=== YOUR TASK ===
In the author archive page about the Tetra-Decathlon show, who is said to have designed the show? Please give only the name.

=== SOURCE EXTRACT ===
╭──
Author Archives: Lauren Hendry

About Lauren Hendry

I set up The Production Shed in 2013, to grow contemporary circus across the UK by working with companies making great work on a small scale. Previously, I trained at the National Centre For Circus Arts, and set up So & So Circus Theatre, with whom I created and toured shows for 6 years.

The show’s now up & running at the Tron, and is heading out on tour next week before settling into Summerhall at the Edinburgh Fringe from 14th August.

I’m thoroughly enjoying the mix of watching European Championships by day, and performing Tetra-Decathlon by night. Synchronised swimming is gloriously ridiculous and if it weren’t so flipping hard, could well have tempted me into a pool. Looking at the Russians, though, I dare say I wouldn’t be getting to the World Champs any time soon.

Photo: Mihaela Bodlovic

It’s show time in no time

The days are counting down, like the steady clap before jumping.

Tomorrow, Tetra-Decathlon previews at Macrobert Arts Centre in Stirling. Next week, it’ll premiere at the Tron in Glasgow, before heading out on tour.

A little bit of me wants to believe that the reason I’m not in a state of abject terror is that competing in a tetradecathlon has prepared me for such occasions. But the truth of it is that I’m incredibly lucky to have such bloody brilliant people around me, and so I know it’s going to be a winner.

Deal.
Jenna Watt is directing the show. She wrote, directed and performed her solo show, and won a Fringe First Award. Oh, sorry. I mean she did all of those things…. twice.

Callum Smith (@Showroom) is a shit-hot producer. He jumped on board last year, and has made this all possible.

Ema Jayne Park is another brilliant maker who has been working with me to create the movement in the show.

Claire Halleran designed the show, and I’m really excited to be in the world she’s made for the show to live in. Giggy Argo is now making that world a reality. It’s looking so great and I’m sad that I can’t post pictures everywhere because it would spoil the fun.

Scott Twynholm is making sound for the show and that is SO VERY EXCITING! He’s also a marvellously calm person to have around and an excellent 4-square competitor to boot.

Jane Gilbey has been managing both the stage and me, and bringing cake and being great. She was the first person to bring a cup of tea and ask if I was ok when I was having a serious wobble a few weeks back, and she’s a rock solid woman who I’m glad is on my side.

And Kyle McAslan has made a really cool thing, which is kind of a secret but it’s a bit like this….

As ever I’ve had a ridiculous amount of support from this chump (now known as my “long suffering marathon-running boyfriend”- Daily Record). As if 600 days of making post-training dinner wasn’t enough, Arron’s been supporting me through every step of making the show too. I couldn’t have done the tetra or the show without him. Not one bit.

IMG_4903.jpg

I’m excited. I’m terrified.
I’m so bloody delighted.

Why?
╰──
=== SOURCE INFORMATION ===
╭──
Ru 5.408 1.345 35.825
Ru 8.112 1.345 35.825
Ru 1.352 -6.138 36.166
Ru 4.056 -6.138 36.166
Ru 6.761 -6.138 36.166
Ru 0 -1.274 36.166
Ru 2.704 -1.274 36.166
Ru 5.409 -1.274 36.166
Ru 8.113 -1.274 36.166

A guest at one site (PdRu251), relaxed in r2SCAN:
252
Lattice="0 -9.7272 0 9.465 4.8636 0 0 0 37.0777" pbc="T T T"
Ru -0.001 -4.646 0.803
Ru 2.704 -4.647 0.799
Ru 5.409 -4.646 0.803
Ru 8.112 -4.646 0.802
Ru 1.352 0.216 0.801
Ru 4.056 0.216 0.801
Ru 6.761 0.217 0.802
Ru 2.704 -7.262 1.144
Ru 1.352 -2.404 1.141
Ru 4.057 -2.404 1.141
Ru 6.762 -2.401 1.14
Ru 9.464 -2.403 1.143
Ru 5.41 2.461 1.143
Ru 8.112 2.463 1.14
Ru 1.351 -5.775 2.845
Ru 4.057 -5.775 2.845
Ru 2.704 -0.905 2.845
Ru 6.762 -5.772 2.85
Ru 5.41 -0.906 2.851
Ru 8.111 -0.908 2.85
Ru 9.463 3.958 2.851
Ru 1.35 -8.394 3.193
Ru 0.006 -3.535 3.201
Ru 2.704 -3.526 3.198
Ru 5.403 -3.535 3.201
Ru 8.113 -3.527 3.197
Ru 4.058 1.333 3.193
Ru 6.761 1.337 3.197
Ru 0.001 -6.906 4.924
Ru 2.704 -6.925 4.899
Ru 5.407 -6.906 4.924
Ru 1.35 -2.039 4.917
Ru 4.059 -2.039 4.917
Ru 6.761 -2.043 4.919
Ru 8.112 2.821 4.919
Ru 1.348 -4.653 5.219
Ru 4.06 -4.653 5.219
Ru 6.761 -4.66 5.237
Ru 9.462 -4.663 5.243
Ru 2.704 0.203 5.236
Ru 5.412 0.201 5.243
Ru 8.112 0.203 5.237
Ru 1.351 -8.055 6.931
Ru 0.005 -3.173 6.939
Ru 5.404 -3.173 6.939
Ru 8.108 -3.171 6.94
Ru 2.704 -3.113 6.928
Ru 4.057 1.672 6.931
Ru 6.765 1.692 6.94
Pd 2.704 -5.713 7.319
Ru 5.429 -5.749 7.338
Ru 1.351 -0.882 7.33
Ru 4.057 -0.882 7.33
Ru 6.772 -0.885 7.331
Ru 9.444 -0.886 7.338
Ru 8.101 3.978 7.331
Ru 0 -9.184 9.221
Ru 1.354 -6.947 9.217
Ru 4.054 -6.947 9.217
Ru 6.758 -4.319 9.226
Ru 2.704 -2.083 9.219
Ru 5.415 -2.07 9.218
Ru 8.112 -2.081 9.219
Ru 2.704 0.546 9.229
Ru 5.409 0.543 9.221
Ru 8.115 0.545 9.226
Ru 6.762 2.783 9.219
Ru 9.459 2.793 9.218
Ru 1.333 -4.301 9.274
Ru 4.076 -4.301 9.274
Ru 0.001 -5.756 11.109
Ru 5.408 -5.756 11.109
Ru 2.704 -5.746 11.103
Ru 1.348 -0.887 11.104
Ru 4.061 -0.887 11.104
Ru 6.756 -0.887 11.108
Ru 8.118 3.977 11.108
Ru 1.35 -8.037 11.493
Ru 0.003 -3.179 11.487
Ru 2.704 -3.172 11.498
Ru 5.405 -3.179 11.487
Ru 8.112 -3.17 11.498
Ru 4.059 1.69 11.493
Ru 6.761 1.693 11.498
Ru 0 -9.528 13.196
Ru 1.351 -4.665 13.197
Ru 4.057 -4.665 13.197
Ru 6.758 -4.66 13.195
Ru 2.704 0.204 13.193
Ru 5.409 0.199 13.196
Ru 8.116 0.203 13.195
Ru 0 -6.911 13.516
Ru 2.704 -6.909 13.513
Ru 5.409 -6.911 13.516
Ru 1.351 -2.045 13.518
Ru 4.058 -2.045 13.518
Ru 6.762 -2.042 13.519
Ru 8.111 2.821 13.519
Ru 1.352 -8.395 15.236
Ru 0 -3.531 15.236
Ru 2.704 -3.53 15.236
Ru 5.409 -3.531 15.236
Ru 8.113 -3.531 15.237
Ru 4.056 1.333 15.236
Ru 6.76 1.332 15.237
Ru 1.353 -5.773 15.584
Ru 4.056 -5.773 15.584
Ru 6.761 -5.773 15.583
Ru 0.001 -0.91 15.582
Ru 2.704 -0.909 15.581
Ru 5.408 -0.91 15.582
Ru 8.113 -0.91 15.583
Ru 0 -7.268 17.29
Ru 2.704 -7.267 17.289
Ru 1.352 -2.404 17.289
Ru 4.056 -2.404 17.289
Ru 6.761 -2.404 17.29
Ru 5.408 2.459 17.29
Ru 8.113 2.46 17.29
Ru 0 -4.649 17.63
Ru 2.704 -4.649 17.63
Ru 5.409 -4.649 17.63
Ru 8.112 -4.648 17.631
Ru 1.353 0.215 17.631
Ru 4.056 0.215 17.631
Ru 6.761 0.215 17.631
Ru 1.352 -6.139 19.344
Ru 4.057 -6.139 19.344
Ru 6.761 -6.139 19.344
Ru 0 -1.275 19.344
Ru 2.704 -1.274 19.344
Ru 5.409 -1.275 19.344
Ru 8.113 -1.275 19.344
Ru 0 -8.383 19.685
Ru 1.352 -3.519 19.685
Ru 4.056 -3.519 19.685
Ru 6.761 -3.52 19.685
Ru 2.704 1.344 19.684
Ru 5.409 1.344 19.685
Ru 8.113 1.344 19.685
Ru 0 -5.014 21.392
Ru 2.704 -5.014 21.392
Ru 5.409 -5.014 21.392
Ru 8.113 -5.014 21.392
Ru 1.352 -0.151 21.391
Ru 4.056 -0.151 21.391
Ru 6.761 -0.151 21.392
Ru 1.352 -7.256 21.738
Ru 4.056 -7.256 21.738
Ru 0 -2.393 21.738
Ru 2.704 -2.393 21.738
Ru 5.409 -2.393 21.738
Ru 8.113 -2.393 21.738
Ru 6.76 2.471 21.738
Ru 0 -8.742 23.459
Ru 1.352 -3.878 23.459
╰──
=== EXPECTED ANSWER ===
Claire Halleran